2) Post-Conflict Rehabilitation in Iraq
a. Georgia. 207 Georgian special forces joined the occupation forces in Iraq in February. 70 Georgian mine-clearing experts and doctors returned from Tikrit where they have been since August 2003. Georgian President Michael Saakashvili said on 25 February in Washington, D.C. that Tbilisi would further expand its involvement in Iraq (according to US sources in Tbilisi, Georgia will increase its troops by 300 more soldiers by the summer of this year).

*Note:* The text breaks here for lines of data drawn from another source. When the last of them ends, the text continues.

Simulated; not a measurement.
{"formula": "CaLa2ScSe4", "space_group": "P2/m", "property": "plasma frequency and Fermi velocity", "method": {"name": "r²SCAN+rVV10", "program": "The DFT code and BoltzTraP2 26.3.1", "known_error": "In our tests on 28 metals, its plasma frequencies missed the measured ones by 13% in the median and were mostly too high, most of all in the magnets Fe and FeSn, at 1.7 and 2.6 times the measured."}, "notes": ["BoltzTraP2 interpolated the bands from 5832 irreducible k-points. The sums over the Fermi surface are at 300 K, without spin–orbit coupling. The plasma frequency is Drude's, unscreened. All electrons are taken to have one mean free path λ, which isn't calculated. Correlations that make electrons heavier are left out."], "values": {"plasma_frequency_eV": 3.97, "rms_fermi_velocity_1e5_m_per_s": 5.56, "resistivity_times_mean_free_path_1e-16_ohm_m2": 18.4, "lowest_plasma_frequency_eV": 3.83, "highest_plasma_frequency_eV": 4.06, "resistivity_times_mean_free_path_along_best_axis_1e-16_ohm_m2": 17.9, "resistivity_times_mean_free_path_along_worst_axis_1e-16_ohm_m2": 19.3}, "structure": {"cell": {"a": 7.155, "b": 4.124, "c": 7.253, "beta": 109.06}, "sites": [["Ca", "1a", 0, 0, 0], ["La", "1f", 0, 0.5, 0.5], ["La", "1g", 0.5, 0, 0.5], ["Sc", "1e", 0.5, 0.5, 0], ["Se", "2m", 0.2671, 0, 0.7777], ["Se", "2n", 0.2516, 0.5, 0.2279]], "relaxed_in": "r²SCAN+rVV10", "starting_structure": "a calculated one from the Alexandria database"}, "ground_state": {"method": "r²SCAN+rVV10", "program": "dft", "energy_above_hull_meV_per_atom": 65, "magnetic_order": "none"}, "notes_on_the_results": {"notes": ["The plasma frequency is 4.06 eV along b, 4.02 at 4° from c and 3.83 at 4° from the normal to the bc plane, with a root mean square of 3.97. On their own k-mesh, these sums have 0.49 states per eV and atom at the Fermi level.", "The resistivity times λ is 17.9 × 10⁻¹⁶ Ω m² along b, 18.0 along c and 19.3 normal to the bc plane, with a harmonic mean of 18.4."]}, "run_times": {"this_property": ["r²SCAN+rVV10 single point with band energies, 11 runs (8 atoms, 240 k-points): from 12 s (bands at 113 k-points) to 47 s (bands at 2,124 k-points) on 16 vCPUs (AMD EPYC), summing to 5.0 min.", "BoltzTraP2, band interpolation and Boltzmann transport, 4 runs (8 atoms, 4 bands): from 4 s (113 irreducible k-points) to 26 s (2,124 irreducible k-points) on 4 vCPUs (AMD EPYC), summing to 41 s.", "BoltzTraP2, band interpolation and Boltzmann transport (8 atoms, 4 bands, 5,832 irreducible k-points): 80 s on 32 vCPUs (AMD EPYC).", "Together these used 2.1 vCPU-hours."]}}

"From its element at 0 K, whatever else that would form, it costs 2.83 eV less.", "The search stops at a charge of +3, though the defect may have more electrons to lose. So a level may be missing, and the formation energy too high where the Fermi level is low. Runs beyond it were made, but some didn't settle or rearranged the whole cell.", "These numbers aren't settled, and are only for information. With the Fermi level at the valence-band top, the formation energy came out at −0.63 eV at a charge of +2.", "F₂ and O₂ are taken as no richer than at 1000 K and 1 bar, and all else is at 0 K. With the Fermi level less than 0.87 eV above the valence-band top, or less than 1.51 eV below the conduction-band bottom, its energy is below zero, so it would form until it had pushed the Fermi level back.", "HSE06 often makes so wide a gap too narrow, by a few tenths of an eV or, in the widest, by over 2 eV, so levels may lie further from one edge or both than is given, and one just inside the true gap may be missed. The edges' error also passes into the formation energies of charged states, and of those with a shallow or localised carrier.", "The chemical potentials rest on energies at 0 K in r²SCAN, by our DFT code, of the elements, the host and any competing phases, each relaxed within its symmetry and searched for lower magnetic states in small cells. Those phases were picked from lists of known and predicted crystals by earlier calculations and learned potentials' estimates, so one may have been missed. Unmeasured cells that seem to be only the host with a little of the guest weren't counted.", "Between the charges +3 and +1 this F's Bader charge changes by only 0.01 e, so the carriers that make that difference probably lie mostly on the host's atoms.", "Between the charges +1 and −1 this F's Bader charge changes by only 0.02 e, so the carriers that make that difference probably lie mostly on the host's atoms."], "on HSE06": ["Our DFT code then relaxed the perfect cell and five of the defect's structures in HSE06, on the same lattice. The perfect cell's atoms moved by up to 0.02 Å, which gained 0.02 eV, and the defect's structures were given the same moves beforehand. The valence-band top is the perfect cell's highest level, moved by HSE06's step from its k-point to the true top. The gap of 5.74 eV is HSE06's by our DFT code on r²SCAN's structure, plus the 0.03 eV by which relaxing widened it at the cell's k-point.", "At each structure's end our DFT code searched for a lower electronic state, with the net spin free. The atoms were held in that search, so it can miss a state that is lower only once they have moved. For the states that count it found none more than 0.03 eV lower.", "With r²SCAN, VASP also relaxed the states that are stable or nearly so in a larger supercell, of 144 atoms whose images lie 12.7 Å apart, and corrected them likewise. That changed their energies by −0.14 eV at +3, −0.07 eV at +2, −0.05 eV at +1, −0.08 eV at 0 and −0.04 eV at −1. HSE06 wasn't run in that cell, and its energies at those charges are given the same changes. Any other charge takes the change of the nearest one that was repeated, or of that one's earlier structure where the larger cell chose another.", "As the Fermi level rises through the gap, the defect's charge goes from +3 to +1, then −1. (+3/+1) lies 1.63 eV above the valence-band top and 4.11 eV below the conduction-band bottom. It takes more than one electron at once (negative U), and there the charge +2 lies 0.76 eV higher. (+1/−1) lies 2.14 eV above the valence-band top and 3.60 eV below the conduction-band bottom. It takes more than one electron at once (negative U), and there the charge 0 lies 1.13 eV higher.", "Counting from the valence-band top, the study from r²SCAN's energies, in HSE06's gap of 5.71 eV on r²SCAN's structure, has (+3/+1) at 1.45 eV; (+1/−1) at 1.96 eV.", "At a charge of −1, it has 8 O at 2.36 to 2.42 Å and 6 Zr at 2.40 to 2.71 Å. At a charge of +1, it has 3 Zr at 2.12 to 2.31 Å and 4 O at 2.24 to 2.44 Å, and one O atom has moved 1.7 Å away from it, and two O have formed a bond of 1.42 Å. At a charge of +3, it has 2 Zr at 2.07 to 2.15 Å and 2 O at 2.38 to 2.53 Å, and 2 O atoms have moved 1.3 to 1.5 Å away from it, and two O have formed a bond of 1.43 Å.", "The defect's own relaxation in HSE06 gained 0.05 eV at +3, 0.21 eV at +2, 0.04 eV at +1, 0.03 eV at 0 and 0.02 eV at −1.", "The search stops at a charge of +3, though the defect may have more electrons to lose. So a level may be missing where the Fermi level is low. Runs beyond it were made, but some didn't settle or rearranged the whole cell.", "HSE06 often makes so wide a gap too narrow, by a few tenths of an eV or, in the widest, by over 2 eV, so levels may lie further from one edge or both than is given, and one just inside the true gap may be missed."], "on DD-RSH-CAM": ["Our DFT code then relaxed the perfect cell and five of the defect's structures in DD-RSH-CAM, on the same lattice. The perfect cell's atoms moved by up to 0.03 Å, which gained 0.08 eV, and the defect's structures were given the same moves beforehand. The valence-band top is the perfect cell's highest level, moved by DD-RSH-CAM's step from its k-point to the true top. The gap of 6.67 eV is DD-RSH-CAM's by our DFT code on r²SCAN's structure, plus the 0.06 eV by which relaxing widened it at the cell's k-point. DD-RSH-CAM's share of exact exchange falls from 100% at short range to 20% at long range, which is the inverse of the crystal's electronic permittivity, and is half way between at 0.3 Å. Where a band edge is made of d levels whose shell isn't full, DD-RSH-CAM's gap can be far too wide: by 1 to 3 eV in the monoxides from MnO to NiO (Liu et al., 2020, J. Phys.: Condens. Matter 32, 015502). In our tests it is 0.7 eV too wide in TiO₂, whose shell is empty, and in LiCoO₂, whose cobalt has no moment, it is 6.5 eV where HSE06 gives 4.2.", "At each structure's end our DFT code searched for a lower electronic state, with the net spin free. The atoms were held in that search, so it can miss a state that is lower only once they have moved. For the states that count it found none more than 0.03 eV lower.", "With r²SCAN, VASP also relaxed the states that are stable or nearly so in a larger supercell, of 144 atoms whose images lie 12.7 Å apart, and corrected them likewise. That changed their energies by −0.14 eV at +3, −0.07 eV at +2, −0.05 eV at +1, −0.08 eV at 0 and −0.04 eV at −1. DD-RSH-CAM wasn't run in that cell, and its energies at those charges are given the same changes. Any other charge takes the change of the nearest one that was repeated, or of that one's earlier structure where the larger cell chose another.", "As the Fermi level rises through the gap, the defect's charge goes from +3 to +1, then −1. (+3/+1) lies 2.25 eV above the valence-band top and 4.41 eV below the conduction-band bottom. It takes more than one electron at once (negative U), and there the charge +2 lies 0.75 eV higher. (+1/−1) lies 2.81 eV above the valence-band top and 3.85 eV below the conduction-band bottom. It takes more than one electron at once (negative U), and there the charge 0 lies 1.04 eV higher.", "Counting from the valence-band top, the study from r²SCAN's energies, in HSE06's gap of 5.7 eV, has (+3/+1) at 1.45 eV; (+1/−1) at 1.96 eV. That puts (+3/+1) 4.26 eV and (+1/−1) 3.75 eV below HSE06's conduction-band bottom.", "At a charge of −1, it has 8 O at 2.35 to 2.42 Å and 6 Zr at 2.40 to 2.71 Å. At a charge of +1, it has 3 Zr at 2.12 to 2.31 Å and 4 O at 2.24 to 2.45 Å, and one O atom has moved 1.7 Å away from it, and two O have formed a bond of 1.40 Å. At a charge of +3, it has 2 Zr at 2.07 to 2.14 Å and 1 O at 2.40 Å, and 2 O atoms have moved 1.3 to 1.5 Å away from it, and two O have formed a bond of 1.41 Å.", "The defect's own relaxation in DD-RSH-CAM gained 0.13 eV at +3, 0.43 eV at +2, 0.09 eV at +1, 0.07 eV at 0 and 0.04 eV at −1.", "The search stops at a charge of +3, though the defect may have more electrons to lose. So a level may be missing where the Fermi level is low. Runs beyond it were made, but some didn't settle or rearranged the whole cell."]}, "run_times": ["HSE06 single point, with a search for lower states, in our DFT code (60 atoms): 186 s on 8 vCPUs (AMD EPYC).", "HSE06 relaxation, with a search for lower states, in our DFT code, 6 runs (60 to 61 atoms): 112 to 777 s each on 8 vCPUs (AMD EPYC, Intel Xeon).", "HSE06 band edges of the host in our DFT code (6 atoms): 7 s on 16 vCPUs (AMD EPYC).", "DD-RSH-CAM single point, with a search for lower states, in our DFT code (60 atoms): 276 s on 8 vCPUs (AMD EPYC).", "DD-RSH-CAM relaxation, with a search for lower states, in our DFT code, 6 runs (60 to 61 atoms): 160 to 1,483 s each on 8 vCPUs (AMD EPYC, Intel Xeon).", "DD-RSH-CAM band edges of the host in our DFT code (6 atoms): 8 s on 16 vCPUs (AMD EPYC).", "HSE06 single point of a reference in our DFT code (2 atoms): 5 s on 8 vCPUs (AMD EPYC).", "r²SCAN single point, with a search for lower states, in our DFT code, 4 runs (60 to 61 atoms): 41 to 66 s each on 8 vCPUs (Intel Xeon).", "r²SCAN single point of a reference in our DFT code (2 atoms): 5 s on 8 vCPUs (AMD EPYC)."]}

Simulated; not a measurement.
{"formula": "RbLiNpSe3", "space_group": "Cmcm", "property": "band gap", "method": {"name": "HSE06, without phonons or spin–orbit coupling", "program": "dft", "known_error": "We have no test on such magnets, and in our tests on four magnetic dioxides of actinides HSE06 missed the measured gap by 0.3 eV on average."}, "notes": ["Whether the gap is direct is judged in the zone of the magnetic cell, which is twice as large as the crystal's primitive cell and folds its bands.", "Spin–orbit coupling, which is left out, splits a partly filled f shell, and may change this gap markedly.", "The remaining notes are on the crystal's structure and ground state.", "A partly filled 5f shell has several states in r²SCAN, and a calculation can end in one that is up to 0.1 eV per atom above the lowest, with another gap and another ranking of the magnetic orders.", "The ground state's moments on neptunium are the spins alone, without the orbital moments that spin–orbit coupling brings. The real moments on neptunium, and their order, may be quite different, or they may vanish.", "r²SCAN puts the filled 5f levels of neptunium too high and the empty ones too low, so the real gap may be much wider than r²SCAN's.", "r²SCAN+rVV10 can choose the wrong magnetic order, or give one to a crystal that really has none."], "caution": "Some of these results are doubtful; see the notes after them.", "values": {"band_gap_eV": 1.98, "gap_type": "direct", "least_direct_gap_eV": 1.98, "band_gap_with_spin_orbit_eV": null}, "structure": {"cell": {"a": 4.231, "b": 14.527, "c": 10.908}, "sites": [["Rb", "4c", 0, 0.2592, 0.25], ["Li", "4c", 0, 0.5392, 0.25], ["Np", "4a", 0, 0, 0], ["Se", "4c", 0, 0.9458, 0.25], ["Se", "8f", 0, 0.3754, 0.5502]], "relaxed_in": "r²SCAN+rVV10", "starting_structure": "a calculated one from the Open Quantum Materials Database"}, "ground_state": {"method": "r²SCAN+rVV10", "program": "dft", "energy_above_hull_meV_per_atom": 0, "band_gap_eV": 0.85, "band_gap_with_spin_orbit_eV": 0.56, "magnetic_order": "antiferromagnetic", "kind_of_order_is_decided_in_this_method": false}, "notes_on_the_results": {"notes": ["HSE06's state is the lower of two that were found with the d or f orbitals filled differently, by 17 meV per atom.", "HSE06 with spin–orbit coupling isn't set up here for magnets. The change that the coupling makes in r²SCAN+rVV10 would leave a gap of 1.68 eV, but what it does to this partly filled shell there needn't hold in HSE06.", "The remaining notes are on the crystal's structure and ground state.", "The magnetic order is undecided, since the lowest states are too close to rank with confidence.", "The ground state's band edges weren't searched for again with spin–orbit coupling, so its gap with that may be too wide."]}, "run_times": {"this_property": ["HSE06 single point with band energies, 2 runs (24 atoms, 12 k-points, bands at 5 k-points, spin-polarised): 21 to 59 min each on 32 vCPUs (Intel Xeon).", "PBEsol+U single point, 2 runs (24 atoms, 6 k-points, spin-polarised): 48 s to 14 min each on 4 vCPUs (Intel Xeon).", "PBEsol+U search for the lowest filling of the orbitals (24 atoms, 6 k-points, spin-polarised, light settings): 14 min on 4 vCPUs (Intel Xeon).", "Together these used 45 vCPU-hours."]}}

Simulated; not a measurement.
{"film": "amorphous In–Zn oxide (In:Zn = 2:1)", "defect": "an added H₂ molecule", "method": "Plane-wave PAW DFT in our DFT code, at the one k-point (¼, ¼, ¼) and at the film's own fixed lattice. r²SCAN found the structures, with the middle of a smooth cutoff at 330 eV in the searches and then at 540 eV. HSE06, DD-PBE0 and HISS are single points at those structures, at 510 eV. DD-PBE0 has 1/ε∞ = 0.246 of exact exchange, by the film's calculated ε∞, and HISS is a double range-separated hybrid. An even number of electrons was relaxed without spin, and then tested for a lower magnetic state in r²SCAN, but in the hybrids only at saddles with a narrow gap. \"HSE06, relaxed\" is no single point, but has each structure converged again in HSE06. At each charge DFT relaxed starting structures about the site, and for a full shell that stayed there a learned potential proposed more. The lowest form at the site was taken, which needn't be the lowest in the cell. Where hops were searched, it then settled, step by step, into any lower minimum that it reaches, with its electrons kept, over less than 0.2 eV or before any hop, and values are for the settled form unless they say otherwise. Only intact H₂ was searched, and a split pair may lie lower. Its turning is treated as a harmonic vibration, which is crude in a wide void. A formation energy has the Fermi level at the conduction edge, counts O from ½O₂ and H from ½H₂ at rest, and has Kumagai and Oba's correction for a charge's images. A level (q/q′) is the Fermi level at which those charges tie. Levels are counted from the same method's conduction edge in the perfect cell, with its atoms at rest, so a negative one is in the gap and a positive one in the band. A hop moves an O or H by over 1.5 Å to another site, or changes what an H is bonded to. It keeps any trapped electrons all the way, and in r²SCAN has a barrier back of at least 0.15 eV. Its barrier is r²SCAN's highest saddle over the start, with no zero-point energy or correction for images. Where it has several, another may be higher in a hybrid or with its zero-point energy, and so slower. Its end may fall further. A single hop may be undone, so these aren't the activation energies of diffusion. Rates are from harmonic transition-state theory with quantum modes, times Skodje and Truhlar's tunnelling factor for a parabolic barrier. A prefactor is the rate over exp(−barrier/kT), so it includes the zero-point energy, which the barrier leaves out. Every method's rate has r²SCAN's prefactor, in which any other mode within 15 cm⁻¹ of zero counts as 15. A site that has no such form, as one that traps nothing, has no value. A hop is a site's lowest of its sort in r²SCAN, even where the defect would sooner ionise. A site has no value where none of that sort was converged, so those that have one needn't be typical. Nor has it one in a method in which the hop is shallow, with a filled level at its start or saddle over the conduction edge or within 0.3 eV of it. Two sites that lead to one form count once. Each quantity is over the sites that have it in all the methods shown, and a method that lacks over a fifth of its sites isn't shown. Sites are grouped by the metals about the vacant site, the hydroxyl's O or the hydride, and for a level about the O that was taken out.", "film's_making": "The film is modelled by 8 cubic, periodic and stoichiometric cells of 168 atoms, with no surface and no hydrogen of their own. A learned potential cooled each from a melt, at 30 K/ps from 1,900 to 700 K, at no pressure. Most compositions were cooled more slowly, but those like this one then tend to crystallise. r²SCAN relaxed the cells to zero pressure, though a cube keeps a shear stress of about 1 GPa, and aged them: it put a vacancy (neutral, and +2) or a proton at each O, or a hydride beside each metal atom, relaxed, undid that and relaxed again, and kept any form that was over 0.04 eV lower with no O–O or metal–metal bond. A wider search can still find lower ones. A sputtered or ALD film isn't made so, and its structure may differ.", "known_errors": {"levels": "At 34 sites r²SCAN's search was repeated with twice the effort and another seed. Of their 60 forms, 49 kept their energy within 0.05 eV. Seven came out lower, by up to 0.4 eV (about 30% of r²SCAN's gap), and four higher, by up to 0.75. Where a search of the whole cell converged a vacancy, H⁺ or H⁻ at the same site, that was over 0.05 eV lower in 45 of about 520 comparisons, and by up to 0.9. Forms in five compositions were relaxed again in cells eight times as large, in r²SCAN at the lower cutoff and with no new search. Some bare vacancies then gave their electrons to the band, and fell by 0.4 to 1.5 eV (30% of r²SCAN's gap or more), so the small cell can hold forms that a film wouldn't. They were all three neutral ones whose filled level lay within 0.3 eV of the conduction edge, three of 13 from there to 0.7, and seven of eight at +1 within 0.6, but none of 14 deeper forms. With electrons kept at the defect, 39 levels moved by 0.05 eV (root mean square; 4% of that gap), and 81 formation energies by 0.06, but 20 others, in which more than five atoms move over 0.5 Å, by 0.18 (15%). At the same structures, 16 r²SCAN levels differed in VASP by 0.04 eV, and 40 formation energies by 0.07 (root mean squares; 3 and 5% of the gap). From each method's conduction edge, 29 levels lay on average 0.57 eV higher in r²SCAN than in the RPA with G₀W₀'s edge, and 0.40 higher in HSE06 (19 and 14% of G₀W₀'s gap). DD-PBE0's and HISS's differed from the RPA's by 2 and 5% of it (root mean squares), though their gaps are 17% wider.", "hops": "At 34 sites r²SCAN's search was repeated with twice the effort and another seed. Of their 50 lowest barriers, 37 stayed within 0.05 eV. The rest moved by a median of 24%, and three several-fold, mostly as the defect began in another form. At the full cutoff and with opposite finite differences, 12 hops' r²SCAN prefactors moved by 0.08 of a decade (root mean square; 20%), but the harmonic approximation itself wasn't tested. Converged again in cells eight times as large, in r²SCAN at the lower cutoff, 61 barriers moved by 0.10 eV (root mean square; 12% of their mean), and most where the defect rearranges the film widely. Nine more had saddles whose filled level lay over r²SCAN's conduction edge or within 0.3 eV of it, and at least four of those ionised. Even with their electrons kept at the defect, the nine fell by 25% on average (17% in HSE06 at those structures), and two by over 75%. At the same structures, 31 r²SCAN barriers differed in VASP by 0.05 eV (root mean square; 6%). Against the RPA at the same structures, 36 barriers of defects with H were on average 12% lower in r²SCAN, and 7 to 8% in HSE06 and DD-PBE0, while HISS's scattered by 12%. For 24 of bare vacancies, the root mean square difference was 5% in HSE06 and DD-PBE0, 10% in r²SCAN and 14% in HISS."}, "lab_check": {"levels": "We found no measured energy of H₂ in such a film, so that is unchecked. In crystalline ZnO, r²SCAN's harmonic H–H stretch was 1.4% under the one that measured lines imply.", "hops": "We found no measured barrier or rate that is known to be this defect's, so these values are unchecked. Models of films' anneals and transistors' drift that were built on like calculations have missed their tests against measurements."}, "density_g/cm³": 6.48, "sites": "8 in 8 cells, each chosen beside its cell's widest void", "mean_gap_eV": {"r²SCAN": 0.86, "HSE06": 1.9, "DD-PBE0": 2.55, "HISS": 2.78, "HSE06, relaxed": 1.98}, "the formation energy at charge 0, where H₂ splits as it settles, in eV": {"sites": 4, "mean": {"r²SCAN": -0.18, "HSE06": -0.2, "DD-PBE0": -0.2, "HISS": -0.31, "HSE06, relaxed": -0.18}, "standard_deviation": {"r²SCAN": 0.28, "HSE06": 0.24, "DD-PBE0": 0.24, "HISS": 0.2, "HSE06, relaxed": 0.28}, "least": {"r²SCAN": -0.43, "HSE06": -0.41, "DD-PBE0": -0.42, "HISS": -0.47, "HSE06, relaxed": -0.41}, "most": {"r²SCAN": 0.21, "HSE06": 0.13, "DD-PBE0": 0.13, "HISS": -0.02, "HSE06, relaxed": 0.21}}, "the formation energy at charge 0, where H₂ stays whole, in eV": {"sites": 4, "mean": {"r²SCAN": 0.25, "HSE06": 0.36, "DD-PBE0": 0.35, "HISS": 0.27, "HSE06, relaxed": 0.36}, "standard_deviation": {"r²SCAN": 0.06, "HSE06": 0.06, "DD-PBE0": 0.06, "HISS": 0.07, "HSE06, relaxed": 0.05}, "least": {"r²SCAN": 0.2, "HSE06": 0.31, "DD-PBE0": 0.3, "HISS": 0.18, "HSE06, relaxed": 0.31}, "most": {"r²SCAN": 0.33, "HSE06": 0.43, "DD-PBE0": 0.42, "HISS": 0.34, "HSE06, relaxed": 0.43}}, "the barrier of the lowest hop found at charge 0 (from one H on metal and a hydroxyl to H₂), in eV": {"sites": 4, "mean": {"r²SCAN": 0.59, "HSE06": 0.7, "DD-PBE0": 0.7, "HISS": 0.77, "HSE06, relaxed": 0.71}, "standard_deviation": {"r²SCAN": 0.3, "HSE06": 0.32, "DD-PBE0": 0.32, "HISS": 0.35, "HSE06, relaxed": 0.32}, "least": {"r²SCAN": 0.22, "HSE06": 0.29, "DD-PBE0": 0.29, "HISS": 0.33, "HSE06, relaxed": 0.3}, "most": {"r²SCAN": 0.95, "HSE06": 1.09, "DD-PBE0": 1.08, "HISS": 1.19, "HSE06, relaxed": 1.09}}, "log10 of the rate per second of the lowest hop found at charge 0 (from one H on metal and a hydroxyl to H₂), at 100 °C": {"sites": 4, "mean": {"r²SCAN": 6.1, "HSE06": 4.6, "DD-PBE0": 4.6, "HISS": 3.7, "HSE06, relaxed": 4.5}, "standard_deviation": {"r²SCAN": 4.1, "HSE06": 4.5, "DD-PBE0": 4.5, "HISS": 4.8, "HSE06, relaxed": 4.5}}, "log10 of the rate per second of the lowest hop found at charge 0 (from one H on metal and a hydroxyl to H₂), at 250 °C": {"sites": 4, "mean": {"r²SCAN": 8.1, "HSE06": 7.1, "DD-PBE0": 7.1, "HISS": 6.4, "HSE06, relaxed": 7.0}, "standard_deviation": {"r²SCAN": 2.9, "HSE06": 3.1, "DD-PBE0": 3.1, "HISS": 3.4, "HSE06, relaxed": 3.1}}, "log10 of the rate per second of the lowest hop found at charge 0 (from one H on metal and a hydroxyl to H₂), at 400 °C": {"sites": 4, "mean": {"HSE06": 8.4, "DD-PBE0": 8.4, "HISS": 7.9, "HSE06, relaxed": 8.4}, "standard_deviation": {"HSE06": 2.4, "DD-PBE0": 2.4, "HISS": 2.6, "HSE06, relaxed": 2.4}}, "the barrier of the lowest hop found at charge 0 (from H₂ to one H on metal and a hydroxyl), in eV": {"sites": 4, "mean": {"r²SCAN": 0.54, "HSE06": 0.52, "DD-PBE0": 0.53, "HISS": 0.61, "HSE06, relaxed": 0.53}, "standard_deviation": {"r²SCAN": 0.14, "HSE06": 0.11, "DD-PBE0": 0.11, "HISS": 0.1, "HSE06, relaxed": 0.11}, "least": {"r²SCAN": 0.43, "HSE06": 0.44, "DD-PBE0": 0.45, "HISS": 0.5, "HSE06, relaxed": 0.44}, "most": {"r²SCAN": 0.72, "HSE06": 0.68, "DD-PBE0": 0.68, "HISS": 0.74, "HSE06, relaxed": 0.69}}, "log10 of the rate per second of the lowest hop found at charge 0 (from H₂ to one H on metal and a hydroxyl), at 100 °C": {"sites": 4, "mean": {"r²SCAN": 5.5, "HSE06": 5.7, "DD-PBE0": 5.6, "HISS": 4.6, "HSE06, relaxed": 5.7}, "standard_deviation": {"r²SCAN": 1.9, "HSE06": 1.6, "DD-PBE0": 1.6, "HISS": 1.3, "HSE06, relaxed": 1.7}}, "log10 of the rate per second of the lowest hop found at charge 0 (from H₂ to one H on metal and a hydroxyl), at 250 °C": {"sites": 4, "mean": {"r²SCAN": 7.4, "HSE06": 7.5, "DD-PBE0": 7.4, "HISS": 6.7, "HSE06, relaxed": 7.5}, "standard_deviation": {"r²SCAN": 1.4, "HSE06": 1.2, "DD-PBE0": 1.2, "HISS": 1.0, "HSE06, relaxed": 1.3}}, "log10 of the rate per second of the lowest hop found at charge 0 (from H₂ to one H on metal and a hydroxyl), at 400 °C": {"sites": 4, "mean": {"r²SCAN": 8.3, "HSE06": 8.5, "DD-PBE0": 8.4, "HISS": 7.8, "HSE06, relaxed": 8.4}, "standard_deviation": {"r²SCAN": 1.1, "HSE06": 1.0, "DD-PBE0": 1.0, "HISS": 0.8, "HSE06, relaxed": 1.1}}, "the barrier of the lowest hop found at charge 0 (H₂ moves to another place), in eV": {"sites": 4, "mean": {"r²SCAN": 0.89, "HSE06": 0.87, "DD-PBE0": 0.87, "HISS": 0.88, "HSE06, relaxed": 0.87}, "standard_deviation": {"r²SCAN": 0.31, "HSE06": 0.31, "DD-PBE0": 0.31, "HISS": 0.32, "HSE06, relaxed": 0.31}, "least": {"r²SCAN": 0.49, "HSE06": 0.47, "DD-PBE0": 0.48, "HISS": 0.47, "HSE06, relaxed": 0.47}, "most": {"r²SCAN": 1.14, "HSE06": 1.14, "DD-PBE0": 1.14, "HISS": 1.19, "HSE06, relaxed": 1.13}}, "log10 of the rate per second of the lowest hop found at charge 0 (H₂ moves to another place), at 100 °C": {"sites": 4, "mean": {"r²SCAN": 0.0, "HSE06": 0.3, "DD-PBE0": 0.3, "HISS": 0.2, "HSE06, relaxed": 0.3}, "standard_deviation": {"r²SCAN": 4.1, "HSE06": 4.1, "DD-PBE0": 4.0, "HISS": 4.2, "HSE06, relaxed": 4.1}}, "log10 of the rate per second of the lowest hop found at charge 0 (H₂ moves to another place), at 250 °C": {"sites": 4, "mean": {"r²SCAN": 3.5, "HSE06": 3.7, "DD-PBE0": 3.7, "HISS": 3.7, "HSE06, relaxed": 3.7}, "standard_deviation": {"r²SCAN": 2.9, "HSE06": 2.9, "DD-PBE0": 2.8, "HISS": 3.0, "HSE06, relaxed": 2.9}}, "log10 of the rate per second of the lowest hop found at charge 0 (H₂ moves to another place), at 400 °C": {"sites": 4, "mean": {"r²SCAN": 5.4, "HSE06": 5.6, "DD-PBE0": 5.6, "HISS": 5.6, "HSE06, relaxed": 5.6}, "standard_deviation": {"r²SCAN": 2.2, "HSE06": 2.2, "DD-PBE0": 2.2, "HISS": 2.3, "HSE06, relaxed": 2.2}}}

b. Japan. In mid-January, Japan started its most risky overseas military mission since World War II by sending 1’000 non-combat troops, including 100 from a Japanese air force team. The concept of “non-combat zones” is hard to apply in Iraq. Japan relies on the Middle East for around 90 per cent of its oil imports. Japanese leaders understand well the danger of Iraq turning into a failed state and a base for terrorist activities as Afghanistan once was, threatening the region and the world, including Japan. Tokyo wants to demonstrate how important the reconstruction of Iraq and not giving in to violence is to the rest of the world. However, Japanese public has serious concerns about the security of the troops, though the base in Samawah, southern Iraq, is relatively safe. Japanese soldiers will take part in purification and distribution of water and rebuilding schools. Tokyo has pledged a total of US$5.0 billion in reconstruction aid for Iraq, including US$1.5 billion in grant aid. A majority of 54 per cent of the Japanese public favor pulling out if there were casualties, and 35 per cent think the mission should continue.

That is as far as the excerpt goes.